Women's Battalions were all-female combat units formed after the February Revolution by the Russian Provisional Government in a last-ditch effort to inspire the mass of war-weary soldiers to continue fighting in World War I.

In the spring of 1917, male shock units and battalions of death were created from pools of enthusiastic volunteers to lead the way in battle. Already some women had successfully petitioned to join regular military units, and now a number began pressing the new Provisional Government to create special women's battalions. These women, along with a number of high-ranking members of the Russian government and military administration, believed that female soldiers would have significant propaganda value and that their example would revitalize the weary, demoralized men of the Russian army. Simultaneously, they hoped the presence of women would shame hesitant male soldiers into resuming their combat duties.

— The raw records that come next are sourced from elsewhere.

Relaxed surfaces of Zn3Sn4O7 (Cmc21)

Miller indices refer to the conventional cell with roughly a = 32.9 Å, b = 5.6 Å, c = 5.2 Å. A slab's termination, or an adsorbate's site, needn't be the most stable one. Unless it was free, the lattice is the bulk crystal's, which may come from another functional.

A (100) slab (14 O, 8 Sn and 6 Zn atoms), relaxed in r2SCAN with the first 10 atoms held:
28
Lattice="5.1824 0 0 0 5.5727 0 0 0 27.3147" pbc="T T F"
Sn 0.07 1.207 11.188
Sn 2.662 4.365 11.188
Sn 2.685 1.611 14.497
Sn 0.094 3.962 14.497
O 0.776 2.096 15.139
O 3.367 3.477 15.139
O 3.199 0.851 16.446
O 0.608 4.721 16.446
Zn 5.181 1.035 16.571
Zn 2.59 4.538 16.571
Sn 0.076 1.209 7.145
Sn 2.667 4.363 7.145
O 3.305 0.712 7.648
O 0.713 4.861 7.648
Zn 2.581 1.689 9.162
O 0.577 1.947 9.166
O 3.168 3.626 9.166
Zn 5.173 3.884 9.162
O 3.311 0.7 10.667
O 0.72 4.872 10.667
Zn 2.592 1.753 18.1
Zn 0.001 3.82 18.1
O 0.61 1.934 18.226
O 3.201 3.639 18.226
O 3.371 0.698 19.531
O 0.779 4.875 19.531
Sn 0.103 1.173 20.172
Sn 2.694 4.4 20.172

A (510) slab (42 O, 24 Sn and 18 Zn atoms), relaxed in r2SCAN:
84
Lattice="5.1824 0 0 0 21.4752 0 0 0 26.7798" pbc="T T F"
O 3.449 11.209 6.648
Sn 0.156 10.797 6.751
Sn 0.171 14.79 6.878
Sn 0.295 1.978 7.158
O 3.372 14.556 7.294
O 0.067 4.027 7.411
Zn 2.764 12.692 7.515
O 3.357 1.899 7.648
O 0.716 12.692 7.584
Zn 3.278 3.736 7.944
Sn 0.105 5.821 8.451
O 3.195 5.437 8.675
O 0.693 15.061 8.968
Zn 2.69 14.897 9.07
O 0.849 1.873 9.239
Sn 2.771 1.056 9.482
O 3.287 12.981 9.491
Zn 0.065 13.188 9.458
Sn 2.771 18.221 9.611
O 3.38 2.944 10.286
O 3.279 16.253 10.324
O 0.841 18.046 10.346
O 0.599 4.831 10.44
Zn 2.607 4.782 10.402
Zn 0.096 16.252 10.42
Sn 0.142 2.779 11.026
Sn 2.723 7.972 11.222
O 0.831 12.789 11.168
Sn 2.766 12.03 11.271
Sn 0.169 19.746 11.365
O 3.438 18.949 11.451
O 0.739 7.843 11.841
O 3.213 5.905 11.899
Zn 0.044 6.029 11.98
Zn 2.671 15.56 12.083
O 0.677 15.585 12.223
O 3.419 13.772 12.256
Sn 0.171 13.621 12.983
O 3.348 8.626 13.103
Sn 0.108 9.349 13.136
Zn 2.677 18.581 13.206
O 0.687 18.777 13.209
Sn 2.699 4.68 13.644
O 3.278 16.727 13.571
Zn 0.086 16.922 13.574
O 0.757 5.402 13.676
Sn 2.762 0.407 13.797
O 0.828 0.256 14.524
O 3.268 19.919 14.557
Zn 0.08 19.944 14.696
Zn 2.635 8 14.8
O 3.33 6.185 14.939
O 0.622 8.124 14.881
O 0.846 16.554 15.328
Sn 2.76 15.758 15.414
Sn 0.175 1.998 15.509
O 3.422 1.239 15.612
Sn 0.132 6.057 15.558
Sn 2.733 11.25 15.754
O 3.19 9.197 16.34
Zn 0.016 9.246 16.377
O 3.432 17.458 16.433
Zn 2.687 19.251 16.36
O 0.789 11.085 16.494
O 0.688 19.251 16.456
Sn 0.18 17.283 17.168
Zn 2.656 0.841 17.322
O 0.696 1.048 17.288
Sn 0.18 12.973 17.298
O 3.441 12.156 17.541
Zn 0.098 20.606 17.709
O 3.284 20.443 17.812
O 0.604 8.592 18.104
Sn 2.696 8.208 18.329
Zn 0.686 10.293 18.836
O 0.766 12.13 19.131
O 3.307 1.337 19.196
Zn 0.173 1.336 19.265
O 2.658 10.002 19.369
O 0.781 20.948 19.485
Sn 2.887 12.05 19.622
Sn 2.763 20.713 19.902
Sn 2.747 3.232 20.029
O 0.858 2.82 20.132

A (710) slab (42 O, 24 Sn and 18 Zn atoms), relaxed in r2SCAN with the first 40 atoms held:
84
Lattice="5.1824 0 0 0 25.4463 0 0 0 27.8706" pbc="T T F"
O 0.776 13.804 11.591
Sn 2.685 13.02 11.772
O 0.72 2.586 11.949
Sn 2.662 1.864 12.022
Zn 2.59 16.595 12.062
Zn 2.58 5.383 12.33
O 0.608 16.656 12.275
O 0.577 5.583 12.497
Sn 2.662 8.735 12.498
O 3.367 14.863 12.478
Zn 2.59 19.714 12.679
O 0.608 19.935 12.701
O 3.311 3.66 12.849
Sn 2.685 23.074 12.788
O 0.72 8.79 13.221
Sn 0.094 14.822 13.282
O 3.199 17.961 13.369
Zn 5.181 18.182 13.391
Sn 0.07 3.714 13.572
O 3.168 6.867 13.573
O 0.776 23.033 13.592
Zn 5.171 7.067 13.74
O 3.199 21.24 13.795
Sn 0.07 10.586 14.048
Zn 5.181 21.3 14.008
O 3.311 9.864 14.121
Sn 0.094 24.876 14.298
O 3.367 24.091 14.479
O 0.776 18.076 15.17
Sn 2.685 17.292 15.351
O 0.72 6.857 15.528
Sn 2.662 6.135 15.601
Zn 2.59 20.867 15.641
Zn 2.58 9.654 15.909
O 0.608 20.928 15.854
O 0.577 9.854 16.076
Sn 2.662 13.007 16.077
O 3.367 19.134 16.057
Zn 2.59 23.985 16.258
O 0.608 24.206 16.28
Sn 5.145 16.164 7.057
O 3.306 15.678 7.359
Sn 2.645 4.379 8.931
Zn 2.575 15.349 9.064
O 0.594 15.643 9.057
Sn 2.707 18.763 9.209
O 0.695 4.593 9.62
O 3.183 13.682 9.858
Zn 4.975 14.164 10.018
O 0.772 18.743 9.969
O 3.154 2.681 10.114
O 3.195 16.947 10.222
Zn 4.951 3.157 10.421
Zn 5.17 17.041 10.419
O 3.319 5.608 10.534
Sn 0.054 6.395 10.48
Sn 0.099 20.589 10.714
O 3.37 19.805 10.9
Sn 2.532 1.944 16.29
O 3.305 7.926 16.441
O 0.722 1.828 16.94
O 0.746 13.06 16.862
Sn 0.098 19.098 16.866
O 3.202 22.241 16.962
Zn 0.015 22.465 16.996
Sn 0.075 7.995 17.15
O 3.175 11.117 17.177
O 3.189 0.153 17.331
Zn 5.18 11.33 17.359
Zn 5.169 0.225 17.608
O 3.298 14.085 17.743
Sn 0.053 14.833 17.809
O 0.785 22.359 18.778
Sn 2.691 21.576 18.957
Zn 2.391 24.93 18.965
O 0.738 11.032 19.139
Sn 2.656 10.24 19.166
Zn 2.343 13.436 19.244
O 0.596 25.208 19.39
O 3.359 23.454 19.634
O 0.56 13.916 19.651
O 3.29 12.021 20.063
Sn 0.093 23.497 20.448
Sn 0.049 12.197 20.787

A (310) slab (42 O, 24 Sn and 18 Zn atoms), relaxed in r2SCAN with the first 33 atoms held:
84
Lattice="5.1824 0 0 0 18.3566 0 0 0 28.7573" pbc="T T F"
Sn 0.07 12.029 11.694
O 3.199 4.333 12.101
Zn 2.59 6.216 12.149
Zn 5.181 4.528 12.208
O 0.608 6.411 12.256
Sn 2.662 17.071 12.663
O 3.168 14.932 12.925
Zn 5.171 15.05 13.156
O 0.72 16.84 13.35
Sn 2.685 9.267 13.561
Sn 2.685 2.944 13.665
O 0.776 3.736 13.804
O 3.199 7.186 13.772
Zn 5.181 7.158 13.992
O 0.776 8.916 14.285
Sn 2.662 13.467 14.506
O 3.311 17.478 14.598
O 0.72 14.16 14.721
Sn 0.07 18.171 14.812
O 3.367 4.365 15.034
Zn 2.59 6.123 15.326
O 0.608 6.095 15.547
O 3.367 9.545 15.514
Sn 0.094 10.338 15.653
Sn 0.094 4.014 15.758
O 3.311 14.798 15.968
Zn 2.58 16.588 16.162
O 0.577 16.706 16.394
Sn 0.07 14.566 16.656
O 3.199 6.871 17.063
Zn 2.59 8.753 17.111
Zn 5.181 7.066 17.169
O 0.608 8.948 17.217
O 3.185 1.811 7.094
O 0.583 3.882 7.3
Zn 4.976 2.192 7.498
Zn 2.39 3.477 7.462
Sn 2.641 14.637 7.68
O 3.15 12.604 8.048
O 0.698 14.527 8.419
Sn 2.682 0.399 8.578
Sn 2.68 6.758 8.583
Zn 4.928 12.901 8.621
O 0.763 1.158 8.794
O 3.18 4.669 8.802
Zn 5.178 4.715 8.954
O 0.762 6.452 9.309
Sn 2.64 11.036 9.376
O 0.707 11.709 9.735
O 3.34 15.023 9.657
Sn 0.054 15.791 9.949
O 3.37 1.838 9.989
Zn 2.588 3.591 10.378
O 0.598 3.584 10.55
O 3.36 7.009 10.551
Sn 0.076 7.821 10.716
Sn 0.086 1.495 10.761
O 3.337 12.282 10.952
Zn 2.586 14.066 11.177
O 0.584 14.198 11.424
Sn 2.641 1.253 17.547
O 3.163 17.457 17.887
Zn 5.167 17.571 18.135
O 0.739 0.999 18.319
Sn 2.672 11.825 18.471
Sn 2.675 5.473 18.627
O 3.204 9.729 18.736
O 0.782 6.284 18.777
Zn 5.164 9.697 18.999
O 0.766 11.468 19.26
Sn 2.638 15.89 19.384
O 3.287 1.623 19.498
O 0.71 16.602 19.669
Sn 0.038 2.295 19.854
O 3.355 6.89 20.024
Zn 2.408 8.533 20.018
O 3.374 12.252 20.319
O 0.603 8.63 20.493
Zn 2.328 0.464 20.645
Sn 0.063 12.694 20.743
Sn 0.099 6.624 20.769
O 3.266 17.193 20.89
O 0.545 0.741 21.212
Sn 0.028 17.087 21.634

Fifteen formations were created in 1917, including the 1st Russian Women's Battalion of Death, a separate unit called the 1st Petrograd Women's Battalion formed a few weeks later in Petrograd, the 2nd Moscow Women's Battalion of Death created in Moscow, and the 3rd Kuban Women's Shock Battalion organized in Ekaterinodar. Four communications detachments were created in Moscow and Petrograd. Seven additional communications units were created in Kiev and Saratov, again employing privately organized women's units already existing in those cities. Additional unsanctioned battalions sprang in cities across Russia. An all-female naval unit was created in Oranienbaum, the 1st Women's Naval Detachment, as part of the Naval Infantry Training Detachment.

American reporter Bessie Beatty estimated the total number of women serving in these gender-segregated units at 5,000 in the fall of 1917, but only the 1st Russian Women's Battalion of Death and the Perm Battalion were deployed to the front.

Although some who had served in these units went on to fight on both sides of the Russian Civil War, women's battalions were never part of the White Army, Green Army, or Black Army, the other Russian political groups fighting the Bolsheviks.